That we are of this mind—the minority that is right—is, I hope, the case. I hope we know assuredly that the arts we have met together to further are necessary to the life of man, if the progress of civilisation is not to be as causeless as the turning of a wheel that makes nothing.
How, then, shall we, the minority, carry out the duty which our position thrusts upon us, of striving to grow into a majority?
If we could only explain to those thoughtful men, and the millions of whom they are the flower, what the thing is that we love, which is to us as the bread we eat, and the air we breathe, but about which they know nothing and feel nothing, save a vague instinct of repulsion, then the seed of victory might be sown. This is hard indeed to do; yet if we ponder upon a chapter of ancient or mediæval history, it seems to me some glimmer of a chance of doing so breaks in upon us. Take for example a century of the Byzantine Empire, weary yourselves with reading the names of the pedants, tyrants, and tax-gatherers to whom the terrible chain which long-dead Rome once forged, still gave the power of cheating people into thinking that they were necessary lords of the world. Turn then to the lands they governed, and read and forget a long string of the causeless murders of Northern and Saracen pirates and robbers. That is pretty much the sum of what so-called history has left us of the tale of those days—the stupid languor and the evil deeds of kings and scoundrels. Must we turn away then, and say that all was evil? How then did men live from day to day? How then did Europe grow into intelligence and freedom? It seems there were others than those of whom history (so called) has left us the names and the deeds. These, the raw material for the treasury and the slave-market, we now call ‘the people,’ and we know that they were working all that while.
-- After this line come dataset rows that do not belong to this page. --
compound & symmetry & case & theory & remark & result \\
\hline
lithium interstitial in amorphous ZnSnO3 & - & E_F = (E_VBM + E_CBM)/2 & DFT-r2SCAN & not checked against measurements; a learned potential made the glass & minimum-energy charge state q 1 e \\
S-phase Al2CuMg & - & r²SCAN meta-GGA geometry, axes labelled b, c, a from longest to shortest & DFT-PBEsol & - & ballistic conductance per unit area across the (111) plane 0.659 ×10¹⁵ S/m² \\
gaseous S2 & - & name: disulfur & r²SCAN-D4//ωB97X-D3(BJ) & this method's mean absolute error is over its lab check's limit & adiabatic electron affinity (EA_a) 1.52 eV \\
amorphous InGaZnO4 quenched at 3 K/ps & - & O atom (bonded to 1 In, 1 Ga and 2 Zn at 1.85 to 2.35 Å), defect-free, melt-quenched sample 7 & HSE06 on r²SCAN geometries & such values missed their lab check; a learned potential made the glass & C_Q(¹⁷O) -2.95 MHz \\
amorphous Na2Si2O5 & - & reaction Si-O + H2O → Si-OH + H-O of one molecule with one Si-O bond, at one 1.63 Å bond picked as typical, with the attacked Si bonded to 4 O, and the leaving O to 2 Si and 1 Na at angles of 117° and 122° to the bond & rev-vdW-DF2 on r²SCAN+rVV10 geometries & barely checked against measurements; a learned potential made the glass; other bonds change too; probably about 0.2 eV too low, to judge by coupled cluster on molecules; the search is unsure in glasses with a metal; the highest of 2 saddles; includes the molecule's move from another atom, where it may react more easily; a higher saddle may lie on the way & E_TS − E(lowest state of the molecule beside the bond) 2.11 eV \\
amorphous In-Zn-O with In:Zn = 1:3 & - & Zn atom (neighbours O at 1.91, 1.97, 2.04 and 2.41 Å; H at 1.81 Å; nearest metal Zn at 2.83 Å; 1.81 Å from the defect) at an O vacancy holding two H (charge +1; as two H on metals; the missing O was bonded to 1 In and 3 Zn; nearest metals In at 1.9 Å, Zn at 2.1 Å, Zn at 2.2 Å, Zn at 2.4 Å and In at 3.3 Å) & LAK on r²SCAN geometries & a learned potential made the glass; the structure isn't a minimum in HSE06; the isotropic part lacks core polarization; this form is never the stable one in HSE06 & ⁶⁷Zn Fermi contact coupling constant -52.9 MHz; zinc-67 principal hyperfine parameter A of smallest magnitude -41.6 MHz; intermediate-magnitude principal value of the ⁶⁷Zn hyperfine tensor -50.4 MHz; principal value of A(⁶⁷Zn) with the largest magnitude -66.7 MHz \\
the reaction cyclo[CCHCHCHCHCH]* + O* → cyclo[CCCHCHCHCH]* + OH* on Ir(211) & - & - & RPBE//rev-vdW-DF2 & - & barrier height from the separately adsorbed reactants 1.63 eV \\
vacant O site near the boundary between Al2O3 and Al0.25Ga0.75N(0001) & - & a-Al2O3/Al0.25Ga0.75N(000-1) N-face, interface 2, 1.7 Å into the a-Al2O3, site bonded to 3 Al & DFT-r2SCAN & one site in one model; a metastable level in HSE06; the defect moves or rebonds away from this site; the same calculation in HSE06 missed its lab check & (+1/0) charge transition level above the VBM of Al0.25Ga0.75N 1.52 eV \\
AlCl2F* on γ-TiAl(110) with Al termination & - & - & rev-vdW-DF2 & this method missed its lab check on binding energies & harmonic free energy of adsorption at 10 Pa and 200 °C -0.81 eV; harmonic free energy of adsorption at 10 Pa and 300 °C -0.54 eV; harmonic free energy of adsorption at 10 Pa and 400 °C -0.29 eV \\
tetragonal (P42/nmc) HfO2 with Gd on 3.12% of the cation sites and Ta on 3.12% of the cation sites & - & stress-free, one quasi-random Hf30GdTaO64 cell & DFT (LDA) & the same calculation in r2SCAN+rVV10 missed its lab check & energy difference from the polar Pca2_1 phase, E − E(Pca2_1) 60.2 meV per formula unit \\
gas-phase dissociative electron attachment e⁻ + HfCp2Cl → HfCp2 + Cl⁻ & - & - & PBE0-D3(BJ)//ωB97X-D3(BJ) & not checked against measurements; a ground state's spin is unsure & thermodynamic energy threshold E_thr at 0 K 1.85 eV \\
clean (110) surface of W & - & reaction MoO2Cl2 → MoO2Cl* + Cl* (dissociative adsorption), 1.13 nm² supercell & r²SCAN+rVV10 & not checked against measurements & energy of the product relative to the separated reactants -5.13 eV; reaction energy relative to the separated reactants, product at the best site found -5.66 eV \\
iodine transfer from adsorbed SiCl2I2 to the Si-terminated (10-11) surface of hexagonal MoSi2 to form adsorbed SiCl2I & - & - & r²SCAN+rVV10//rev-vdW-DF2 & not checked against measurements; the surface itself rearranges & ΔE_rxn (species adsorbed separately) -1.56 eV \\
Ni1 Si2 & Fm-3m, #225 & (111) facet, outer planes as cut: Ni/Si/Si/Ni at depths of 0.0/0.8/2.4/3.1 Å & rev-vdW-DF2 & not checked against measurements; in this method the crystal is unstable against its neighbouring phases & γ_surf (at mid-range chemical potentials) 2.04 J m⁻²; γ_surf (Si-poor limit) 2.05 J m⁻²; γ_surf (Si-rich limit) 2.03 J m⁻² \\
wurtzite GaN & P63mc, #186 & titanium at an interstitial site, charge +3, spin 1/2, about Cs symmetry, nucleus: N with 1 Ti at 1.83 Å and 3 Ga at 1.98 to 2.05 Å, 1.83 Å from the atom with the most spin & DD-PBE0 on HSE06 geometries & - & a_iso(¹⁴N) -4.05 MHz; ¹⁴N dipolar HFCC A_dip (A∥ = A_iso + 2A_dip) 0.77 MHz; ¹⁴N nuclear quadrupole coupling constant -1.89 MHz; Voronoi spin population of the atom -0.027 electrons \\
amorphous Hf2Si2O5N2 & - & reaction Hf-N + HF → Hf-F + H-N of one molecule with one Hf-N bond, at one 2.09 Å bond picked for a low transition state, with the attacked Hf bonded to 3 O and 3 N, and the leaving N to 1 Si and 2 Hf at angles of 111° and 122° to the bond & r²SCAN+rVV10 & a learned potential made the glass; other bonds change too; the molecule falls apart with no barrier; the attacked bond doesn't fully break & ZPE correction to the reaction energy (from the gas-phase molecule and pristine glass) 0.13 eV \\
the reaction cyclo[C(CHCH3)CHCHCHCHCH]* + O* → cyclo[C(CHCH2)CHCHCHCHCH]* + OH* on Ru(10-11) & - & - & rev-vdW-DF2 & this method missed its lab check & barrier height from the separately adsorbed reactants 1.25 eV \\
SiO2 on Si3N4 & - & N atom (bonded to 4 Si at 1.82 to 1.89 Å; 4.4 Å from the defect's centre; 1.7 Å into the amorphous Si3N4 from the interface) at an O vacancy (charge +2; 1.4 Å into the amorphous SiO2 from the interface) in a stack & DFT-HSE06 & one small model of the interface & q_IAO(N) in the ground state -1.07 e \\
wurtzite InN & P63mc, #186 & phosphorus at an interstitial site & DD-RSH-CAM & a lower state may be missing; this method missed its lab check & q_min (lowest stable charge state) 0.00 e \\
magnesium-doped HfO2, monoclinic P21/c polymorph, 3.12% cation-site substitution, 1.56% of O sites vacant as compensation & - & ε_xx = ε_yy = +1% referred to the polar phase's (001) plane, this phase's own lowest-energy orientation, one SQS realization, Hf31MgO63 & r²SCAN+rVV10 & not checked against measurements & calculated band gap (counting any defect levels) 4.47 eV \\
model SiOCH: methylated a-SiO2, 2.8 Si-CH3 nm⁻², 1.4 OH nm⁻² & - & reaction O-H* + Ru(EtCp)2 → O-Ru(EtCp)* + EtCpH (Ru(EtCp)2 = bis(ethylcyclopentadienyl)ruthenium) at a full inhibitor layer of (tert-butyl)(dimethylamino)dimethylsilane (bound by SiMe2(tBu)(NMe2) + H* → SiC6H15* + C2H7N; 0.7 per nm²), surface cell area 1.45 nm² & rev-vdW-DF2//r²SCAN+rVV10 & not checked against measurements; one patch of a glass that a learned potential made; the slab may have a lower form & transition-state energy relative to the separated reactants 1.85 eV; surface reaction barrier starting from the adsorbed state 2.60 eV; shift of the transition-state energy by the inhibitor, inhibited less uninhibited surface, each at its best site 0.64 eV; ΔE_rxn (separated reactants → adsorbed products) 1.04 eV; overall energy change of reaction from isolated reactants to isolated products 2.48 eV \\
reaction MoOCl4(g) + 2 H2(g) → Mo(s) + 1/2 O2(g) + 4 HCl(g) & - & - & ωB97M-V with measured sublimation enthalpies & this method missed its lab check & ΔH(298 K) of reaction 1.20 eV \\
zincblende GaAs & - & antimony atom occupying a gallium lattice site, q = +2 & DFT-r2SCAN & - & d(Sb–As) for the 4 closest As atoms 2.62 angstrom; radial force constant k_r between Sb and each of its 4 nearest As neighbours 6.1 eV/Å² \\
bare Co(0001) & - & reaction Hf(NMe2)4 → Hf(NMe2)3* + NMe2* (Hf(NMe2)4 = tetrakis(dimethylamido)hafnium) at a full inhibitor layer of acetylacetone (enol) (bound by Hacac → C5H7O2* + ½ H2; 2.7 per nm²), less one molecule per cell,, 1.47 nm² cell & r²SCAN+rVV10 & an unconfirmed saddle; the inhibitors move aside, over an unknown barrier & transition-state Hf–N distance (reacting atoms) 3.51 angstrom; transition-state Hf–Co distance (reacting atoms) 4.14 angstrom; transition-state N–Co distance (reacting atoms) 2.60 angstrom \\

Yes, and that their work was not merely slaves’ work, the meal-trough before them and the whip behind them; for though history (so called) has forgotten them, yet their work has not been forgotten, but has made another history—the history of Art. There is not an ancient city in the East or the West that does not bear some token of their grief, and joy, and hope. From Ispahan to Northumberland, there is no building built between the seventh and seventeenth centuries that does not show the influence of the labour of that oppressed and neglected herd of men. No one of them, indeed, rose high above his fellows. There was no Plato, or Shakespeare, or Michael Angelo amongst them. Yet scattered as it was among many men, how strong their thought was, how long it abided, how far it travelled!
And so it was ever through all those days when Art was so vigorous and progressive. Who can say how little we should know of many periods, but for their art? History (so called) has remembered the kings and warriors, because they destroyed; Art has remembered the people, because they created.
I think, then, that this knowledge we have of the life of past times gives us some token of the way we should take in meeting those honest and single-hearted men who above all things desire the world’s progress, but whose minds are, as it were, sick on this point of the arts. Surely you may say to them: When all is gained that you (and we) so long for, what shall we do then? That great change which we are working for, each in his own way, will come like other changes, as a thief in the night, and will be with us before we know it; but let us imagine that its consummation has come suddenly and dramatically, acknowledged and hailed by all right-minded people; and what shall we do then, lest we begin once more to heap up fresh corruption for the woeful labour of ages once again? I say, as we turn away from the flagstaff where the new banner has been just run up; as we depart, our ears yet ringing with the blare of the heralds’ trumpets that have proclaimed the new order of things, what shall we turn to then, what must we turn to then?
To what else, save to our work, our daily labour?
With what, then, shall we adorn it when we have become wholly free and reasonable? It is necessary toil, but shall it be toil only? Shall all we can do with it be to shorten the hours of that toil to the utmost, that the hours of leisure may be long beyond what men used to hope for? and what then shall we do with the leisure, if we say that all toil is irksome? Shall we sleep it all away?—Yes, and never wake up again, I should hope, in that case.
What shall we do then? what shall our necessary hours of labour bring forth?
That will be a question for all men in that day when many wrongs are righted, and when there will be no classes of degradation on whom the dirty work of the world can be shovelled; and if men’s minds are still sick and loathe the arts, they will not be able to answer that question.
Once men sat under grinding tyrannies, amidst violence and fear so great, that nowadays we wonder how they lived through twenty-four hours of it, till we remember that then, as now, their daily labour was the main part of their lives, and that that daily labour was sweetened by the daily creation of Art; and shall we who are delivered from the evils they bore, live drearier days than they did? Shall men, who have come forth from so many tyrannies, bind themselves to yet another one, and become the slaves of nature, piling day upon day of hopeless, useless toil? Must this go on worsening till it comes to this at last—that the world shall have come into its inheritance, and with all foes conquered and nought to bind it, shall choose to sit down and labour for ever amidst grim ugliness? How, then, were all our hopes cheated, what a gulf of despair should we tumble into then?